Awhile back, in September 2000, Ben wrote an intriguing article published in the highly-respected journal of the computer industry's most highly-regarded professional society, ACM (Communications of the ACM). That article, entitled The Limits of Speech Recognition, brought me back to those bygone years when I was studying to become an expert in speech perception.

Ben makes a number of observations and shares some insights I'd like to pass along. Edited excerpts appear below:

There are key differences between human-human interaction and human-computer interaction. Spoken language is effective for human-human interaction but often has severe limitations when applied to human-computer interaction.

Speech:

• is slow for presenting information


• is transient and therefore difficult to review or edit


• interferes significantly with other cognitive tasks

  Cognitive processes surrounding “acoustic memory” interfere with "short-term memory" required to effectively problem-solve. The part of the human brain that transiently holds chunks of information and solves problems also supports speaking and listening. That's why it's best, when working on tough problems, to be in a quiet environment void of speaking or listening. Humans speak and walk easily but find it more difficult to speak and think at the same time. Since speaking consumes precious cognitive resources, it is difficult to solve problems at the same time.
  
  More cognitive resources are available for problem solving and recall when hand-eye coordination is used for pointing and clicking. Because physical activity is handled by another part of the brain, problem solving is compatible with routine physical activities (like walking and driving). It's because hand-eye coordination is accomplished in different brain structures, that typing or mouse movement can be performed in parallel with problem solving.

  Cognitive resources for problem-solving and recall expand when hand-eye cooridination is used for pointing and clicking.
  
  Cognitive resources for problem-solving and recall are limited when speech shares short-term memory.

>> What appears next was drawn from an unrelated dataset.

* amorphous InGaO_x (In/Ga = 2/1), O atom (neighbours Ga at 1.88 Å (which has 5 O), Ga at 2.04 Å (5 O), In at 2.15 Å (6 O); 2.49 Å from the defect) at an O vacancy (charge 0; the missing O was bonded to 1 In and 2 Ga; nearest metals Ga at 2.0 Å, In at 2.1 Å, Ga at 2.3 Å, In at 2.4 Å and In at 3.2 Å): HSE06 on r²SCAN geometries (remark: such values missed their lab check; a learned potential made the glass) quadrupole coupling C_Q of ¹⁷O 2.30 MHz, field-gradient asymmetry η 0.22
* amorphous In-Ga-Zn-O (In:Ga:Zn = 1:2:1), O atom (bonded to 1 In and 2 Ga; 3.09 Å from the defect) at an O vacancy (charge +2; the missing O was bonded to 1 In and 2 Ga; nearest metals Ga at 2.0 Å, In at 2.4 Å, Ga at 2.6 Å, Zn at 2.6 Å and In at 3.2 Å): DFT (r2SCAN) (remark: such values missed their lab check; a learned potential made the glass; includes a lasting rearrangement of the glass) quadrupole coupling C_Q of ¹⁷O 4.58 MHz, field-gradient asymmetry η 0.54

• is filled with rich emotional content

  Conveyed by pacing, intonation, and amplitude in spoken language (such as rising tones at end of phrases to denote questions), the emotive aspects of what's called prosody may be disruptive for human-computer interaction.
  
  The human voice has evolved remarkably well to support human-human interaction. We admire and are inspired by passionate speeches. We are moved by grief-choked eulogies and touched by a child’s calls as we leave for work. A military commander may bark commands at troops, but there is as much motivational force in the tone as there is information in the words. Loudly barking commands at a computer is not likely to force it to shorten its response time or retract a dialogue box.
  
  Accurate simulation or recognition of emotional states is usually impractical since human emotional expression is so:

  • varied

    -- across individuals

  • nuanced

    -- subtly combining anger, frustration, impatience, and more, and

  • situated

    -- contextually influenced in uncountable ways

  
  
  Speech recognition and generation is helpful for environments that are:

  • hands-busy
  • eyes-busy
  • mobility-required
  • hostile

  
  Speech recognition also shows promise for telephone-based services.
  
  Physical problems associated with speech include:

  • fatigue from speaking continuously
  • the disruption in an office filled with people speaking

  
  

After 30 years of ambitious attempts to provide military pilots with speech recognition in cockpits, aircraft designers persist in using hand-input devices and visual displays. Complex functionality is built into the pilot’s joystick, which has up to 17 functions, including pitch-roll-yaw controls, plus a rich set of buttons and triggers. Similarly automobile controls may have turn signals, wiper settings, and washer buttons all built onto a single stick, and typical video camera controls may have dozens of settings that are adjustable through knobs and switches. Rich designs for hand input can inform users and free their minds for status monitoring and problem solving.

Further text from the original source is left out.